* **SOURCE TEXT**
+ + + +

The Chinese government is further tightening its grip on the internet by suspending a number of news apps that were said to be competing for users with 'vulgar' content.
Written by Cyrus Lee, Contributor

Four Chinese news apps, whose combined active users have exceeded 400 million, have been suspended for downloads on a number of Android app stores in China following a crackdown by the country's media watchdog.

The four news apps -- Jinri Toutiao, Ifeng News, NetEase News, and Tiantian Kuaibao -- were removed from several Android app stores at 3.00pm on Monday following requests from relevant regulators, according to a Sina news report.

Jinri Toutiao, which owns 263 million active users, has been suspended for downloads for three weeks. Ifeng News, with 56 million active users, is being removed for two weeks, while NetEase News with 60 million users and Tiantian Kuaibao with 45 million users are absent from most Android apps stores for one week and three days, respectively, said the reports.

Android apps stores display search results such as "Download services are suspended on requests of the supervising departments" and "Apps are unavailable for downloads due to contents adjustments" when the sites are searched for, while some stores displayed no results at all.

Although the Sina news report said downloads of these four news apps were not affected in Apple's App Store, a recent test showed that Jinri Toutiao and NetEase News no longer show up in a name search, while Ifeng News and Tiantian Kuaibao are still available for download there.

On Tuesday, the Chinese regulator ordered Jinri Toutiao to permanently close its joke app Neihan Duanzi, whose active users exceed 20 million, for vulgar content.

Jinri Toutiao's founder and CEO Zhang Yiming subsequently apologized in an open letter, admitting that the product was developing down the wrong path and that content on Neihan Duanzi was against core socialist values.

Toutiao will expand its content reviewing team from current 6,000 people to 10,000 to strengthen content control, according to Zhang.

It marks the third time Jinri Toutiao has been punished by the regulatory authorities in China in just two weeks, said the Sina report, on the back of the government's continuous efforts to purify the internet environment.

China shut down 128,000 websites that contained obscene and other "harmful" information last year, the official Xinhua news agency reported, citing government data. Since the country's first ever cybersecurity law officially taking effect on June 1, 2017, regulators have punished a number of technology giants in China, including Tencent, Sina, and Baidu after their respective WeChat, Sina Weibo, and Baidu Tieba platforms were found circulating "fake and vulgar" information.

+ + + +

* **EXERCISE REQUIREMENTS**
From the article on suspended Chinese news apps, please list the four news apps removed from several Android app stores, each with the length of its suspension.

* **SOURCE DATA**
+ + + +

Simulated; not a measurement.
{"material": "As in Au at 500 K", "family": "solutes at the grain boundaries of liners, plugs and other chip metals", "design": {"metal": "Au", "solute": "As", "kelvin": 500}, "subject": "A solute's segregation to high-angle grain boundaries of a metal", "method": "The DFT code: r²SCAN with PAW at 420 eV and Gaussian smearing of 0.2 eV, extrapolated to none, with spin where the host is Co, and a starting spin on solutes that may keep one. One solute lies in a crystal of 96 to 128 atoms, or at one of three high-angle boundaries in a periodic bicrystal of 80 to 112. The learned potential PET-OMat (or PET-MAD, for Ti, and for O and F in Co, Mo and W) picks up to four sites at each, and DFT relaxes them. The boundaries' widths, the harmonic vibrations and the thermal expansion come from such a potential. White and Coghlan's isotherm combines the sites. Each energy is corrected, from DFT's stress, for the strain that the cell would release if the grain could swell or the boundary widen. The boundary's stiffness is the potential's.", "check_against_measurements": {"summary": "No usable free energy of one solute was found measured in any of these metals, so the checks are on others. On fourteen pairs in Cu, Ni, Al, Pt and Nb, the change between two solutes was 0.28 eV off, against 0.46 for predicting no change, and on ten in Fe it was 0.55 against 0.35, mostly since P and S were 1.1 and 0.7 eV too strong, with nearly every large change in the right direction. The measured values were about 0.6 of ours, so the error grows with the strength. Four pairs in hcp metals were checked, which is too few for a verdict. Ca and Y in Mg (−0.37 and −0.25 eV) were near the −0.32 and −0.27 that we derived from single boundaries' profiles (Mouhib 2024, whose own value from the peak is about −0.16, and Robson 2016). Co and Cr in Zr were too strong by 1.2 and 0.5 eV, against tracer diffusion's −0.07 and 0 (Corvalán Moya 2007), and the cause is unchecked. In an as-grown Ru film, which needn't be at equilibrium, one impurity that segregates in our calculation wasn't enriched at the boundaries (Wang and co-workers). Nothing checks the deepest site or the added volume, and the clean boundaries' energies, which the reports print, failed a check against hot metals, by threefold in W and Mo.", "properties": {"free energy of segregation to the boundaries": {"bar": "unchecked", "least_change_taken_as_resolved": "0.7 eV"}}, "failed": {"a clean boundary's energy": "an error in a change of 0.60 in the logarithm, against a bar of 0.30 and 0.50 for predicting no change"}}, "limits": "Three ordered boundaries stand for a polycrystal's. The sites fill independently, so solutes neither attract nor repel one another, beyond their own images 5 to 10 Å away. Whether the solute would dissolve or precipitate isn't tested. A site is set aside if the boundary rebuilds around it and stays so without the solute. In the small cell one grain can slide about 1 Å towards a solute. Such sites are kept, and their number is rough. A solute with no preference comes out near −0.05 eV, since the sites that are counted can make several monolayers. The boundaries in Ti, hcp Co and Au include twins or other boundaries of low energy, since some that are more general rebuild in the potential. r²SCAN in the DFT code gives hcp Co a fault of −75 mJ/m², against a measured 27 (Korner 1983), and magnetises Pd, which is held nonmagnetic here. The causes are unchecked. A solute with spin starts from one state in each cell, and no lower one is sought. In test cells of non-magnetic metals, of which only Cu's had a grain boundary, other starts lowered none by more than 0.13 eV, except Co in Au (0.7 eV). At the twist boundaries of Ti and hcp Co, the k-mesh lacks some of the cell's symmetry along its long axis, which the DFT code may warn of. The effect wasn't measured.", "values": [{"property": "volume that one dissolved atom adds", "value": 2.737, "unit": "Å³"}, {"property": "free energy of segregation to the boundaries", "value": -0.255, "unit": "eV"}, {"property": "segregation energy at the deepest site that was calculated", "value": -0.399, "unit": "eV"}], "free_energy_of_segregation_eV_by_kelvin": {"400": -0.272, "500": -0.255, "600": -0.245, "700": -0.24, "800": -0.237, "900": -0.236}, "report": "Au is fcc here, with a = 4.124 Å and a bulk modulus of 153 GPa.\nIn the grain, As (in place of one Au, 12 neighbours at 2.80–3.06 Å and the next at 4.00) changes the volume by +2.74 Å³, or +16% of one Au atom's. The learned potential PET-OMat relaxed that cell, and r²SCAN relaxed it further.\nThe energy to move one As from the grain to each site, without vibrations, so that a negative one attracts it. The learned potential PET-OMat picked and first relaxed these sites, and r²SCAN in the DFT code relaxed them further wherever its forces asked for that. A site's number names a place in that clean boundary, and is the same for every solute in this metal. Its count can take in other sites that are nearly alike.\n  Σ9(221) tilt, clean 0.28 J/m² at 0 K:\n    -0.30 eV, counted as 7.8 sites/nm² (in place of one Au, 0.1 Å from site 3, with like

+ + + +

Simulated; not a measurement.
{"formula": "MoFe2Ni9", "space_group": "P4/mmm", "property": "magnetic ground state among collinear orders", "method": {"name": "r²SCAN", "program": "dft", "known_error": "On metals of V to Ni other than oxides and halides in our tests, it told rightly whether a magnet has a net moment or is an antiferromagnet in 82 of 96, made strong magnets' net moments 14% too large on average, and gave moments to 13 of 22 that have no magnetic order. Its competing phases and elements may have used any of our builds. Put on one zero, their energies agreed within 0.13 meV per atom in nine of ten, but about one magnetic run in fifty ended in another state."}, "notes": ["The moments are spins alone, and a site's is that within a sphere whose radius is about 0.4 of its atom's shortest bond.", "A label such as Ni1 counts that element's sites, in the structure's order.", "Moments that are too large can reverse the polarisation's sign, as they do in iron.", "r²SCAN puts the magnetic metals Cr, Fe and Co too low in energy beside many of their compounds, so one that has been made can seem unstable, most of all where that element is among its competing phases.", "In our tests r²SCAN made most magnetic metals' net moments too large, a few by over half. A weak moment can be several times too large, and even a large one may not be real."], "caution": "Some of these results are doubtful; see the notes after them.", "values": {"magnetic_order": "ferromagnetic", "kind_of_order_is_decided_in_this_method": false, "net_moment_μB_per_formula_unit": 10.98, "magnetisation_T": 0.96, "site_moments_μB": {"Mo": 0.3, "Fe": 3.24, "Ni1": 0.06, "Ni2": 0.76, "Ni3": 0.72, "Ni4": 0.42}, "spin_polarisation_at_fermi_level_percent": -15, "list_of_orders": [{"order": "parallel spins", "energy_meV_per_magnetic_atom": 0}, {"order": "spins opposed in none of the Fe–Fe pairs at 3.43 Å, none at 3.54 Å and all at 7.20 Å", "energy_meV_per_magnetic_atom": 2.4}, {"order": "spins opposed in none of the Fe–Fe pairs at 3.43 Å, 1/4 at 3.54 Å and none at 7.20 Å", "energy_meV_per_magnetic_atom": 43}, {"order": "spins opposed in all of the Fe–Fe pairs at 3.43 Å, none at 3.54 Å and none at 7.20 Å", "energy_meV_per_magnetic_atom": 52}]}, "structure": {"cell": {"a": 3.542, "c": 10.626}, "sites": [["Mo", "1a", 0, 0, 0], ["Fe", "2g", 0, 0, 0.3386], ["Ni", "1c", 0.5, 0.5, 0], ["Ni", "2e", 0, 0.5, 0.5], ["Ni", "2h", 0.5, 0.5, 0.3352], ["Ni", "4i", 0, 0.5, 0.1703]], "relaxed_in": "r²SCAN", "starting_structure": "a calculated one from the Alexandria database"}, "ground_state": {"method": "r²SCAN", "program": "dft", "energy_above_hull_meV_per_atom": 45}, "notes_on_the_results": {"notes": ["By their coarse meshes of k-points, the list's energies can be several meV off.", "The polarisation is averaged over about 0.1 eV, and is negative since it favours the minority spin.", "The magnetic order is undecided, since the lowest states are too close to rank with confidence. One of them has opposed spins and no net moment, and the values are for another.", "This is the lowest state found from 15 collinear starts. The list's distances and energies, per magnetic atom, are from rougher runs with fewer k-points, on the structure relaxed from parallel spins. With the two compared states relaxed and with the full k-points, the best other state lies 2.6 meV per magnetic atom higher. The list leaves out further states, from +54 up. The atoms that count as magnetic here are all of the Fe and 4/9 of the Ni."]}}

+ + + +

* **TASK RESULT**
- Jinri Toutiao: three weeks
- Ifeng News: two weeks
- NetEase News: one week
- Tiantian Kuaibao: three days